After four years of hard work, I defended my thesis (missing reference), of which the summary is included below, on 17 September. I experienced the day of the defence as a great day. It was very nice to see so many of my family, friends and colleagues. Thank you!
Advanced Reduction Techniques for Model Checking
Modern-day software systems are highly complex, and typically consist of a number of interacting components running in parallel. Verification methods aim to prove correctness of such systems. Model checking is a commonly used verification technique, in which a model of the system under investigation is created. Subsequently, it is checked whether this model satisfies certain properties.
Model checking suffers from the infamous state space explosion problem: the number of states in a system grows exponentially in the number of parallel components. Part of the blow-up is also due to the presence of data in descriptions of model checking problems. Typically model checkers construct the full state space, causing the approach to break down already for a small number of parallel components. Properties are then checked on the state space, either directly, or by first combining the state space with a property, leading to, for example, a Boolean equation system or a parity game. The latter step leads to a further blow up.
In this thesis techniques are developed to counter this state space explosion problem in (parameterised) Boolean equation systems and parity games. The main contributions are as follows:
A structural operational semantics is presented that can equip Boolean equation systems with arbitrary right hand sides with a graph structure, called structure graph. Classical graph structures for analysing Boolean equation systems typically restrict right hand sides to purely conjunctive or disjunctive form, essentially reducing the equation system to a parity game. We use our graphs to study the effects of this restriction on right hand sides, and show that, in the context of bisimulation, this reduction never poses a disadvantage.
We investigate the reductions that can be achieved using strong bisimulation reduction of structure graphs, and we investigate idempotence identifying bisimulation. We show that, although it indeed identifies idempotence in a restricted subset of equation systems, it does not live up to its name for full-blown structure graphs.
The insights we gain by studying structure graphs motivate further investigation of weaker equivalences in the setting of parity games. Since the winner in parity games is determined by the infinitely often recurring priorities, intuitively, finite stretches of similar vertices can be compressed. We define the notions of stuttering equivalence and governed stuttering equivalence, and show that they preserve the winner in a parity game.

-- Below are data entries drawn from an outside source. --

{"compound": "Tc4MoSi3", "space_group": "P6mm", "method": "ML-r2SCAN", "unscreened plasma frequency [eV]": 3.3}
{"compound": "Fe5ZrB2", "space_group": "Immm", "method": "ML-r2SCAN", "unscreened plasma frequency [eV]": 3.8}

{"compound": "CsPuS₃Zn", "space_group": "Cmcm, orthorhombic", "method": "ML-r2SCAN+rVV10 shifted to the HSE06 gap", "nc(589 nm)": 2.38}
Values estimated by a neural network for possibly hypothetical materials.

PdCoO₂ (011̄2) [R3̄m] on ZnS (110) [F4̄3m]; ML-r2SCAN+rVV10 (remark: this method failed a lab check); ideal work of separation (W_sep): 0.69 J/m2
NdS (100) [Fm3̄m] on PmPo (100) [Fm3̄m]; ML-r2SCAN+rVV10 (remark: this method failed a lab check); ideal work of separation (W_sep): 0.89 J/m2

Estimates, from a fitted model

Columns: ML-estimated bulk modulus [GPa]; ML-estimated heat of formation [eV/atom]; ML-estimated hardness [GPa]; ML-estimated point of fusion [K]; ML-estimated volume per atom [Å^3]
Sr2NaSmCo4O10, 134 -2.13 9 1631 11.61
NaCa2HC3, 53 -0.28 4.4 1201 14.30
LuScO3 (lutetium scandate), 178 -3.91 10 2445 12.04
P2.7Sb0.3N5, 118 -0.32 13 1312 11.47
Mg0.9263Mn0.0488Al0.102Si0.922O2.974 (Pnma), 166 -3.18 12 1700 10.39
VSe12, 16.0 -0.13 0.8 541 26.7
AlN3H2O10, 19.8 -0.86 1.2 461 11.51
RbSrF3 (rubidium strontium fluoride), 42.7 -3.67 0.9 1373 20.1
Gd4Ta2O9, 148 -3.51 10 2388 13.88
Mg0.27Fe1.73SiO4, 148 -2.33 7.4 1585 10.71
V4H4INO6, 72 -1.73 6.5 1270 11.39
Ca3Si3GeB18, 136 -0.33 21 2165 11.00
EuPd2.1Ir0.9B0.48, 151 -0.60 4.5 1548 16.39
BaCoSe2, 41.9 -1.27 2.1 1460 26.2
SrCl0.01Br0.99F, 50 -3.41 0.9 1223 21.7
Er2Zr2O7, 171 -3.84 13 2521 12.96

Machine-learning estimates for known or invented materials (not first-principles results):

crystal	space group	system	method	remark	result
Sc2Pd2Cu	Pccm	-	ML-DFT-r2SCAN	-	fraction of incident sunlight absorbed by an opaque specimen 43 %
MnBa$_4$Sb$_3$O$_{12}$	#229	-	ML-r²SCAN+U	-	Poisson's ratio σ 0.25
PuSrCsBr$_6$	#163	-	ML-r²SCAN+U+rVV10 shifted to the HSE06 gap	-	absorption threshold for vertical transitions at α = 10 μm⁻¹ 6.1 eV
SnCdAg$_2$Se$_2$S$_2$	#42	-	ML-DFT-r2SCAN	-	phonon band centre 142 cm^-1
K$_2$Pt(H$_2$O$_2$)(CN)$_4$	#15	-	ML-r²SCAN shifted to the HSE06 gap	-	zero-frequency electronic birefringence Δn(0) 0.25
Sr2Bi2SeS2O2	Immm	-	ML-r²SCAN+rVV10 shifted to the HSE06 gap	-	zero-frequency electronic birefringence Δn(0) 0.9
Y3Co5O12	Ia-3d	at 300 K	ML-DFT-r2SCAN	-	coherence contribution to lattice thermal conductivity in percent 7
rubidium indium molybdate	#164	-	ML-DFT-r2SCAN	-	energy separation ΔE to the next valence band 0.01 eV
TiSi(110) (FeB structure)–Fe(110) interface	-	-	ML-r²SCAN+rVV10	this method failed a lab check	work of adhesion (lesser of the work of separation and twice the metal surface energy) 3.6 J m-2
Zn$_2$TiGe	#123	-	ML-DFT-r2SCAN	-	ratio of absorption cross-section to particle volume for a small sphere suspended in water at wavelengths of 700 to 1350 nm 6.3 μm²/μm³
SrCaHgSb2	Cmc21	-	ML-DFT-r2SCAN	-	r2SCAN gap without SOC 0.4 eV
PdCoZn$_2$	#123	-	ML-DFT-r2SCAN	-	lowest bulk plasmon energy 13 eV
| Compound | Space group | System | Method | Result |
|---|---|---|---|---|
| SrNi2Ga2 (0001) | P63mc | - | ML-RPBE | adsorption energy of OH calculated with the RPBE functional -1.8 eV |
| BaTi(InO3)2 (10-14) | R-3 | - | an ML model of the study of adsorption in HSE06+D4 (starting from r2SCAN's structures) | E_ads(H) from HSE06+D4 -0.2 eV |
| Th3Fe3Sn4 (110) | I-43d | - | ML-RPBE | nitrogen adsorption energy calculated with the RPBE functional -1.6 eV |
| Ni2ZrGe (100) | Cmcm | - | an ML model of the study of adsorption in HSE06+D4 (starting from r2SCAN's structures) | E_ads(H) from HSE06+D4 -1.1 eV |
| Y3In4Al7 (112) | C2/m | - | an ML model of the study of adsorption in HSE06 (starting from r2SCAN's structures) | energy of adsorption of CO from the Heyd–Scuseria–Ernzerhof (HSE06) functional -1.0 eV |
| SrCu (0001) | P63/mmc | - | ML-RPBE | sulfur adsorption energy calculated with the RPBE functional -2.4 eV |
| SrIrAl3 (101) | Imma | - | ML-RPBE | hydrogen adsorption energy calculated with the RPBE functional -0.5 eV |
| HfZr4N4 (310) | I4/m | - | an ML model of the study of adsorption in HSE06+D4 (starting from r2SCAN's structures) | E_ads(H) from HSE06+D4 -0.9 eV |
| La4GeS2 (010) | Cmcm | - | an ML model of the study of adsorption in HSE06 (starting from r2SCAN's structures) | E_ad of H using HSE06 -1.0 eV |
| Sc3Sr5N8 | R-3m | (01-12) surface | an ML model of the study of adsorption in HSE06 (starting from r2SCAN's structures) | E_ad of H using HSE06 -1.9 eV |
| YN | F-43m | (111) surface | an ML model of the study of adsorption in HSE06 (starting from r2SCAN's structures) | E_ad of H using HSE06 -1.1 eV |
| Mg2ZrIr3 | P-3m1 | (02-21) surface | an ML model of the study of adsorption in HSE06+D4 (starting from r2SCAN's structures) | energy of adsorption of OH from the D4-corrected HSE06 hybrid functional -1.4 eV |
WS2 (P63/mmc), Hf on W's site, in the growth that favours it most
functional: ML-r2SCAN+rVV10 with HSE06 band edges
remark: further charges may be stable
ΔEf(q = -1) with the Fermi energy at the VBM: 2.5 eV

BiInO3 (Pna21), interstitial H, in the growth that favours it most
functional: ML-r2SCAN with HSE06 band edges
remark: further charges may be stable
ΔEf(q = -1) with the Fermi energy at the VBM: 4.7 eV

Bi2CaBa2 (Cmc21), H interstitial defect, in the growth that favours it most
functional: ML-r2SCAN+rVV10 with HSE06 band edges
remark: further charges may be stable
ΔEf(q = -1) with the Fermi energy at the VBM: 1.8 eV

Ag4ZrSe4 (I-42m), Zr on Se's site, in the growth that favours it most
functional: ML-r2SCAN with HSE06 band edges
remark: further charges may be stable
ΔEf(q = -1) with the Fermi energy at the VBM: 6.1 eV

orthorhombic ZnCu2SiS4, Al substituting for Si, in the growth that favours it most
functional: ML-r2SCAN with HSE06 band edges
remark: further charges may be stable
ΔEf(q = -1) with the Fermi energy at the VBM: 1.2 eV

BaSO4 (Pnma), F on O's site, in the growth that favours it most
functional: ML-r2SCAN with HSE06 band edges
remark: further charges may be stable
ΔEf(q = -1) with the Fermi energy at the VBM: 4.8 eV

Ge2SSe (Pm), interstitial H, in the growth that favours it most
functional: ML-r2SCAN+rVV10 with HSE06 band edges
remark: further charges may be stable
ΔEf(q = -1) with the Fermi energy at the VBM: 1.9 eV

Zn4O9As2 (P21/c), vanadium substituting for O, in the growth that favours it most
functional: ML-r2SCAN with HSE06 band edges
remark: further charges may be stable
ΔEf(q = -1) with the Fermi energy at the VBM: 8.1 eV

ZrAg2K2S4 (C222), Zr vacancy, in the growth that favours it most
functional: ML-r2SCAN+rVV10 with HSE06 band edges
remark: further charges may be stable
ΔEf(q = -1) with the Fermi energy at the VBM: 3.7 eV

Ga3AsP2 (Cc), Ga vacancy, in the growth that favours it most
functional: ML-r2SCAN+rVV10 with HSE06 band edges
remark: further charges may be stable
ΔEf(q = -1) with the Fermi energy at the VBM: 4.0 eV

Ga7InP8 (F-43m), C substituting for P, in the growth that favours it most
functional: ML-r2SCAN with HSE06 band edges
remark: further charges may be stable
ΔEf(q = -1) with the Fermi energy at the VBM: 2.5 eV

GaAs (P63mc), Si substituting for Ga, in the growth that favours it most
functional: ML-r2SCAN with HSE06 band edges
remark: further charges may be stable
ΔEf(q = -1) with the Fermi energy at the VBM: 3.0 eV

According to ML-r2SCAN+rVV10 with HSE06 band edges, CdTe (110)/AgInSe2 (101) has a ΔEv (film relative to the substrate) of 0.2 eV. According to ML-r2SCAN+rVV10 with HSE06 band edges, PrAlO3 (11-20)/CuAlSe2 (103) (remark: 4f levels left out) has a ΔEv (film relative to the substrate) of -3.1 eV.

ML estimates for known or invented materials:

Compound  Space group  Method  Hole density-of-states effective mass [m0]
Rb3GeF7  P4/mbm, #127  ML-r²SCAN  11.2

# Learned estimates of DFT results for materials that may not exist (not calculations)

Calculations on Pu3Sc2In4S15 in P3m1 with ML-DFT-r2SCAN yield a formation energy with spin-orbit coupling of -1.43 eV/atom. Calculations on NbCoGa in P6_3/mmc with ML-DFT-r2SCAN yield an absorption of a small sphere in water (700 to 1350 nm) of 3.59 μm²/μm³. With ML-DFT-r2SCAN, we obtain for Cu2PtS4 in P-3m1 an interband ε2 (0.5 eV) of 25.9. With ML-DFT-r2SCAN, we obtain for La5Al10In3Ga2 in P4/mmm a vibrational free energy (298 K) of -28 meV/atom.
Approximate values from a learned model for real and hypothetical materials (not first-principles results)

With ML-r²SCAN, we obtain for the (101̄0) face of hexagonal Ti₁₀Al₃Sb₃ (P6̄2m) a surface energy of 1.66 J/m2.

Estimates, from a fitted model

# ML-estimated linear thermal expansion coefficient [10⁻⁶/K]; ML-estimated formation enthalpy [eV/atom]; ML-estimated Debye temperature Θ_D [kelvin]
Sr2NiN2 is 17.1 -0.70 329
NaK2PdCl7 is 38.5 -1.49 193
Rb6Ga2P6O21 is 22.4 -2.56 326
MgC4N6 is 15.6 0.04 351
Cd4Ge2H2O9 is 7.6 -1.55 302
RbTa3(TiO6)2 is 5.1 -3.09 411
Y2Ag3BP4H2O17 is 12.3 -2.37 387
Sr0.82Ca0.18CO3 is 22.1 -2.54 417
La2K3B3O9 is 16.0 -2.96 349
Tm2CrAlO6 is 8.6 -3.47 540
Lu6Ga2B is 11.3 -0.48 228
Mg3.49Y0.01Sb1.85Bi0.15 is 22.1 -0.47 227
Eu2Si3Mo5O24 is 6.2 -2.55 379
Co15SiGe6 is 13.2 -0.21 405
Ga0.9Sn0.1 is 22.4 -0.05 223
cubic NCoSb (F-43m, No. 216) is 10.0 -0.01 458
GeO is 15.5 -1.41 380
Al0.75Ga0.25 is 21.1 -0.04 361
RbInSnSe4 is 18.8 -0.79 149
P2Ru3 is 9.2 -0.52 393
CsBaF3 is 23.9 -3.64 220
EuBr3 is 23.7 -2.03 149
cubic InSb0.04P0.96 (F-43m, No. 216) is 4.6 -0.34 296
Pr3Cu4Ge4 is 14.4 -0.64 346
Estimates from a network trained on simulations (not simulated directly)

With ML-HSE, we obtain for ScSb3S6 [C2/m, monoclinic] a predicted VBM–CBM gap of 1.67 eV.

Output of a DFT surrogate (not calculations)

Ta(110)/LiYF$_{4}$(112) (scheelite type) interface by ML-r2SCAN+rVV10 with HSE06 band edges → n-type Schottky barrier height 3.61 eV
NiTl$_{2}$Sb in R3m, rhombohedral, (0001) surface plane by an ML model of the study of adsorption in HSE06 (starting from r2SCAN's structures) → HSE06 ΔE$_{ads}$(S) 0.13 eV
amorphous Te$_{0.51}$S$_{0.34}$Si$_{0.15}$ by ML-r2SCAN+rVV10 (remark: a learned potential made the glass) → density 4.09 g cm⁻³
ZrTaV$_{4}$Pt$_{6}$ in Imma, orthorhombic by ML-r²SCAN → free-carrier plasma frequency 2.81 eV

Neural-network predictions (not calculations)

ML-r2SCAN run on S3 Sc4 (R3̄m) finished: modulus of rigidity (G) = 51 GPa
ML-r2SCAN+U run on Fe1 Mn1 O6 Sb1 (P312) finished: modulus of rigidity (G) = 109 GPa
ML-r2SCAN run on Li4 Mn2 Mo2 O7 Se1 (R3m) finished: modulus of rigidity (G) = 55 GPa
ML-PBEsol run on Pt2 Ru1 Ta1 (P4/mmm) finished: modulus of rigidity (G) = 164 GPa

Q: What does ML-DFT (r2SCAN) give for amorphous Ti72Zr28 oxide (remark: a learned potential made the glass)?
A: The static dielectric constant is 29.2.

Q: What does ML-hybrid DFT (HSE06) give for monoclinic OsTiSrO$_{6}$ in No. 5 (remark: without LO-TO splitting)?
A: The highest Γ-point phonon frequency is 785 cm-1.

Task: estimate the ML-DFT (r2SCAN) result for glassy Al2O3–ZrO2–La2O3–P2O5 (26.8 mol% Al2O3, 42.5 mol% ZrO2, 18.9 mol% La2O3, 11.8 mol% P2O5) (remark: a learned potential made the glass).
Answer: static dielectric constant 15.0

Task: estimate the ML-DFT (r2SCAN) result for tetragonal RuFeY$_{2}$ in No. 139.
Answer: estimated bandgap 0.00 eV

compound  method  remark  low-frequency dielectric constant
amorphous SiPON (33.8 at.% Si, 5.1 at.% P, 22.6 at.% O and 38.5 at.% N)  ML-r²SCAN  a learned potential made the glass  6.90
amorphous Ge24In8S60Te8  ML-r²SCAN  a learned potential made the glass  9.1
amorphous Zn-doped SrO (5 cation % Zn)  ML-r²SCAN  a learned potential made the glass  13.7
amorphous Si0.491N0.509:H (43 at.% H, density 2.091 g/cm³)  ML-r²SCAN  a learned potential made the glass  5.56
amorphous titanium hafnium lanthanum oxide (Hf/(Ti+Hf+La) = 0.41, La/(Ti+Hf+La) = 0.15)  ML-r²SCAN  a learned potential made the glass  23.6
amorphous Si49B45H6 at 2.071 g/cm³  ML-r²SCAN  a learned potential made the glass  17.5
amorphous lanthanum hafnium oxide (La0.79Hf0.21O1.605)  ML-r²SCAN  a learned potential made the glass  25.3
amorphous scandium zirconium oxide (Zr/(Sc+Zr) = 0.48)  ML-r²SCAN  a learned potential made the glass  22.6
amorphous indium hafnium calcium germanium oxide (Hf/(In+Hf+Ca+Ge) = 0.22, Ca/(In+Hf+Ca+Ge) = 0.11, Ge/(In+Hf+Ca+Ge) = 0.09)  ML-r²SCAN  a learned potential made the glass  15.9
amorphous SiBTaON (22.4 at.% Si, 5.8 at.% B, 5.8 at.% Ta, 62.8 at.% O and 3.3 at.% N)  ML-r²SCAN  a learned potential made the glass  5.31
amorphous Si-C-O-H (25 at.% C, 15 at.% O and 13 at.% H, balance Si, density 2.075 g/cm³)  ML-r²SCAN  a learned potential made the glass  8.1
amorphous IGZO (Zn:In:Ga = 52:34:14)  ML-r²SCAN  a learned potential made the glass  13.9
amorphous zinc aluminum hafnium oxide (Al/(Zn+Al+Hf) = 0.36, Hf/(Zn+Al+Hf) = 0.23)  ML-r²SCAN  a learned potential made the glass  12.9
amorphous As-Se-Te-Ge (20 at.% Se, 18 at.% Te and 15 at.% Ge, balance As)  ML-r²SCAN  a learned potential made the glass  15.5
amorphous silicon sodium strontium yttrium oxide (Na/(Si+Na+Sr+Y) = 0.18, Sr/(Si+Na+Sr+Y) = 0.1, Y/(Si+Na+Sr+Y) = 0.07)  ML-r²SCAN  a learned potential made the glass  6.51
amorphous gallium titanium oxide (Ti/(Ga+Ti) = 0.45)  ML-r²SCAN  a learned potential made the glass  17.6
amorphous hafnium boron silicon oxide (B/(Hf+B+Si) = 0.17, Si/(Hf+B+Si) = 0.1)  ML-r²SCAN  a learned potential made the glass  14.5
amorphous La-Al-O (cation ratio La:Al = 70:30)  ML-r²SCAN  a learned potential made the glass  21.3
amorphous La-Ga-O (cation ratio La:Ga = 67:33)  ML-r²SCAN  a learned potential made the glass  21.4
amorphous La73Si27 oxide  ML-r²SCAN  a learned potential made the glass  20.0
amorphous SiBaON (28.8 at.% Si, 12.9 at.% Ba, 33.8 at.% O and 24.5 at.% N)  ML-r²SCAN  a learned potential made the glass  10.1
amorphous calcium germanium titanium oxide (Ge/(Ca+Ge+Ti) = 0.25, Ti/(Ca+Ge+Ti) = 0.05)  ML-r²SCAN  a learned potential made the glass  12.5
amorphous ITZO (In:Sn:Zn = 47:32:21)  ML-r²SCAN  a learned potential made the glass  15.5
amorphous Se-Sb-Ge (21 at.% Sb and 20 at.% Ge, balance Se)  ML-r²SCAN  a learned potential made the glass  17.6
* β-Al1.25Ga0.75O3/β-In0.25Ga1.75O3 on β-Ga2O3(−201): an ML model of a dielectric-dependent hybrid with spin–orbit coupling (remark: this method failed a lab check) VBO (β-Al₁.₂₅Ga₀.₇₅O₃ − β-In₀.₂₅Ga₁.₇₅O₃) -0.40 eV
* Ag-Cd-Sn compound Ag₂CdSn [No. 216]: ML-DFT-r2SCAN elastic shear modulus 11.9 GPa
* TlCd₂GaBiS₆ [No. 146]: ML-DFT-HSE06 estimated band gap 0.45 eV
* monolayer MoS2 on W(111): ML-r²SCAN+rVV10 work of separation without relaxation 2.20 J/m²
* AuSn₄(010) [Ccce] on top of MgSb₂O₆(100) [P4₂/mnm]: ML-r²SCAN+rVV10 (remark: this method failed a lab check) work of separation W_sep 1.09 J/m²
* amorphous Si96La4 oxynitride with 35% N: ML-DFT-r2SCAN (remark: a learned potential made the glass) static relative permittivity 6.21
* P42/mnm ZnF2(101) on I-42d AgAlTe2(110): ML-r²SCAN+rVV10 with HSE06 band edges VBO (ZnF₂ − AgAlTe₂) -4.28 eV
* GdSiO [No. 166]: ML-DFT-r2SCAN electron effective mass 0.77 m_e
* In3P [C2/c], (021) surface: ML-DFT (r2SCAN) workfunction 3.98 eV
* Ru [P63/mmc], dilute Hf solute: ML-DFT (r2SCAN) solution energy relative to the elemental solute -0.52 eV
Within ML-r2SCAN, tantalum hafnium oxynitride glass (Hf/(Ta+Hf) = 0.49, N/(N+O) = 0.35) (remark: a learned potential made the glass) is found to have a static dielectric constant of 24.0.
Within ML-r2SCAN, Ca5MgO6(0001) surface in P-3m1 (from the bulk band edges) is found to have an ionisation energy of 4.45 eV.
Within ML-PBEsol, the (001) surface of Li4HfPd in C2/c is found to have an E_vac − EF of 2.89 eV.
Within ML-r2SCAN, Hf2Th3N4(01-13) surface in P-3m1 is found to have a surface energy per unit area of 1.39 J/m2.
a stack of two LuBiTe3 monolayers was studied in ML-r²SCAN+rVV10 (remark: this method failed a lab check), where its separation work equals 0.283 J/m2.
Neutral V_Fe in Hf10Fe7NiPd2 in P4/mmm (under iron-rich conditions) was studied in ML-r2SCAN, where its E_f equals 1.19 eV.
Within ML-r2SCAN, MnNi6Zn5 in Cmmm is found to have a plasma energy of 4.40 eV.
Cs2Li4Se2Te in I4/mmm was studied in ML-HSE06, where its formation energy from the elements equals -1.29 eV per atom.
Within ML-HSE06 + SOC, the InxGa1−xAs (x = 0.375)/In0.625Ga0.375As0.8125P0.1875 interface on a (110) GaAs substrate (remark: this method failed a lab check) is found to have a conduction band offset ΔEc (positive if lower in the first layer) of -0.04 eV.
cubic GaAs(100) deposited on tetragonal Ca4As2O(001), fit 2 was studied in ML-r²SCAN+rVV10 (remark: this method failed a lab check), where its interface separation energy equals 0.98 J/m2.
LaGe/BP(110) was studied in ML-r2SCAN, where its interfacial energy equals 0.52 J/m2.
Within ML-r2SCAN, AlCr on amorphous HfSiO4 with 4.5 O/nm² between them (remark: a learned potential made the glass; this method failed a lab check) is found to have an effective work function of the metal on the dielectric of 4.08 eV.
Within ML-HSE06 + SOC, Si0.65625Ge0.34375/Si0.8125Ge0.1875 on Si0.0625Ge0.9375(001) (remark: this method failed a lab check) is found to have a conduction band offset ΔEc (positive if lower in the first layer) of -0.14 eV.
Within ML-r²SCAN+rVV10, Na3Ca3AlP4(10-10) surface in P63mc (from the bulk band edges) is found to have an ionisation energy of 2.58 eV.
cubic LiCl(100) deposited on hexagonal NbB2(0001), fit 3 was studied in ML-r²SCAN+rVV10 (remark: this method failed a lab check), where its interface separation energy equals 0.76 J/m2.
CoBeB in P-62m was studied in ML-r2SCAN, where its shear modulus G equals 131 GPa.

A new set of benchmarks for parity games is developed due to the unavailability of standard benchmarks. These benchmarks subsume the examples that are used for performance evaluation of solving algorithms in the literature. We provide a description of the benchmarks, and we analyse their characteristics.The efficacy of our equivalences for reducing parity games is evaluated using this set of benchmarks. It is shown that large reductions are possible, even reducing parity games to a single vertex with a self-loop. Average reductions of about 50% are achieved. Sometimes the technique allows solving parity games which cannot be solved directly; in general, however, the timing results do not show a clear advantage.
Finally, we move from a posteriori reduction of parity games, to static analysis techniques for parameterised Boolean equation systems, that allow the a priori reduction of the induced parity games. Essentially, we present a heuristic that performs a live variable analysis. We show that this analysis is more effective at reducing the complexity than existing techniques, i.e. the reductions that we obtain are larger. Correctness of our analysis is shown using a generalisation of the equivalences that we introduced for parity games and Boolean equation systems.